This guide was developed by the Writing Board to support faculty who teach Writing in the Disciplines (WID) courses across a range of class sizes.

The Goal of this Guide

The guidance presented here is informed by faculty conversations and consultations related to WID courses, Writing Board check-ins with departments and programs, and the collective teaching experience of faculty who regularly design and teach writing-intensive courses.

Rather than proposing a single model of a “good” WID course, this guide reflects patterns that many instructors recognize from practice — particularly how course size shapes what kinds of writing tasks, feedback practices, and instructional supports are feasible over a semester.

Enrollment size matters, but it is not the only factor shaping WID pedagogy.

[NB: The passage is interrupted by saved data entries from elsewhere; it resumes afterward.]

Surrogate-model predictions

polar orthorhombic HfO2, substitutional P on the Hf sublattice beside Ca replacing a Hf atom / estimated HSE06 (remark: shallow levels aren't counted) / transition level above valence band (-1/-3) 4.57 eV
4H-SiC in P63mc, Sb_C substitution beside Ga in place of one Si atom / ML-estimated HSE06 (remark: shallow levels aren't counted) / ε(+2/+1) − E_V 0.13 eV
α-quartz SiO2 in P3221, single Ga atom replacing Si directly beside a single Zn atom replacing Si / surrogate HSE06 (remark: shallow levels aren't counted) / ε(+1/0) referenced to the valence band edge 0.39 eV
zinc-blende GaAs, Ta_i in the +1 charge state / ML-estimated HSE06 / hopping barrier for long-range diffusion 1.66 eV
baddeleyite (ZrO2), In on Zr's site next to Ta on Zr's site / estimated HSE06 / stabilization energy of the pair in In_Zr(-1) + Ta_Zr(0) → In_Zr–Ta_Zr(-1) 0.06 eV
corundum (Al2O3), Li_Al-Te_O pair / surrogate HSE06 (remark: shallow levels aren't counted) / (+2/0) level measured from the valence band maximum 2.15 eV
cubic InP in F-43m, Na replacing an In atom next to Zr substituting for In / ML-HSE06 / binding energy (positive if they attract) (Na_In(-2) + Zr_In(+1) → Na_In–Zr_In(-1)) 0.64 eV
diamond cubic Si in Fd-3m, Li at an interstitial site immediately neighbouring one Co atom in an interstitial position / ML-predicted HSE06 (remark: shallow levels aren't counted) / +2/+1 level, VBM-referenced 0.68 eV
HfZrO4 in Pc, Na on Hf's site next to Ti on Hf's site, an ordered alloy / estimated HSE06 (remark: shallow levels aren't counted) / (-1/-3) level measured from the valence band maximum 1.61 eV
h-BN in P63/mmc, Mg_B-Sn_B pair / surrogate HSE06 / complex binding energy for total charge +2 0.41 eV
wurtzite AlN in P63mc, C at a site normally held by Al and substitutional Ge on the Al site on neighbouring sites / ML-estimated HSE06 (remark: shallow levels aren't counted) / ε(0/-2) referenced to the valence band edge 4.4 eV
HfSiO4 in I41/amd, Mg on Si's site next to a vacancy of Si / ML-estimated HSE06 / binding energy (positive if they attract) (Mg_Si(-2) + v_Si(-1) → Mg_Si–v_Si(-3)) -0.08 eV
α-GaN, Mn at a site normally held by Ga in the first coordination shell of the P_N substitutional defect / ML-HSE06 / charge-conserving binding energy for Mn_Ga(-1) + P_N(0) → Mn_Ga–P_N(-1) 0.12 eV
β-Ga2O3, As on O's site next to Mg on Ga's site / ML-estimated HSE06 (remark: shallow levels aren't counted) / ε(+4/+2) referenced to the valence band edge 1.53 eV
β-Si3N4, Be on Si's site next to Zr on Si's site / ML-HSE06 / pair binding energy for a Fermi level at the conduction band's bottom -1.47 eV
germanium, Mg on Ge's site next to P on Ge's site / ML-estimated HSE06 / binding energy (positive if they attract) (Fermi level at the conduction band's bottom) 1.09 eV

Disciplinary expectations, course level, instructor preparation, student experience, and institutional context all influence course design. The goal is not to reduce WID to enrollment numbers, but to acknowledge that assignments and feedback function differently at different scales.

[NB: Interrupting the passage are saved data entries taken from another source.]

Estimated by a model fitted to DFT

Task: estimate the estimated HSE06 result for a complex of Be replacing a Ge atom and a Zr_Ge substitution in rutile GeO2 in P42/mnm.
Answer: binding energy of the -2 complex 0.29 eV

Task: estimate the ML-HSE06 result for interstitial Fe as a nearest neighbour of the Y-on-Si substitution in α-quartz SiO2.
Answer: Fermi-level-dependent binding energy at mid-gap 1.64 eV

Task: estimate the surrogate HSE06 result for the Mg_Mo-Nb_Mo pair in bulk 2H-MoS2.
Answer: complex binding energy, Mg_Mo(0) + Nb_Mo(-1) → Mg_Mo–Nb_Mo(-1) 0.22 eV

Task: estimate the ML-estimated HSE06 result for Mo occupying one Cu site and substitutional N on the O site side by side in Cu2O in Pn-3m.
Answer: complex binding energy with E_F at the valence band's top 0.38 eV

Task: estimate the ML-estimated HSE06 result for Ba on Ga's site next to Ga on As's site in zinc-blende GaAs in F-43m.
Answer: fixed-charge binding energy for Ba_Ga(0) + Ga_As(0) → Ba_Ga–Ga_As(0) 1 eV

Task: estimate the estimated HSE06 result for a complex of Al replacing a B atom and an O atom occupying a N site in bulk hexagonal BN.
Answer: E_B (neutral) 2.38 eV

Q: What does estimated HSE06 give for a Ca_Zr substitution paired with Mg replacing a Zr atom in monoclinic ZrO2 in P21/c?
A: The binding energy (positive if they attract) (between neutral defects) is 0.97 eV.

Across all course sizes, effective WID courses tend to:

  • make writing central to learning, not just assessment
  • use a mix of low-, medium-, and high-stakes writing
  • support students as they work through writing
  • align expectations with what instructors can realistically sustain

This guide offers a shared framework and vocabulary for thinking about WID course design. It is intended as a resource for reflection, planning, and conversation — not as a set of requirements or standards.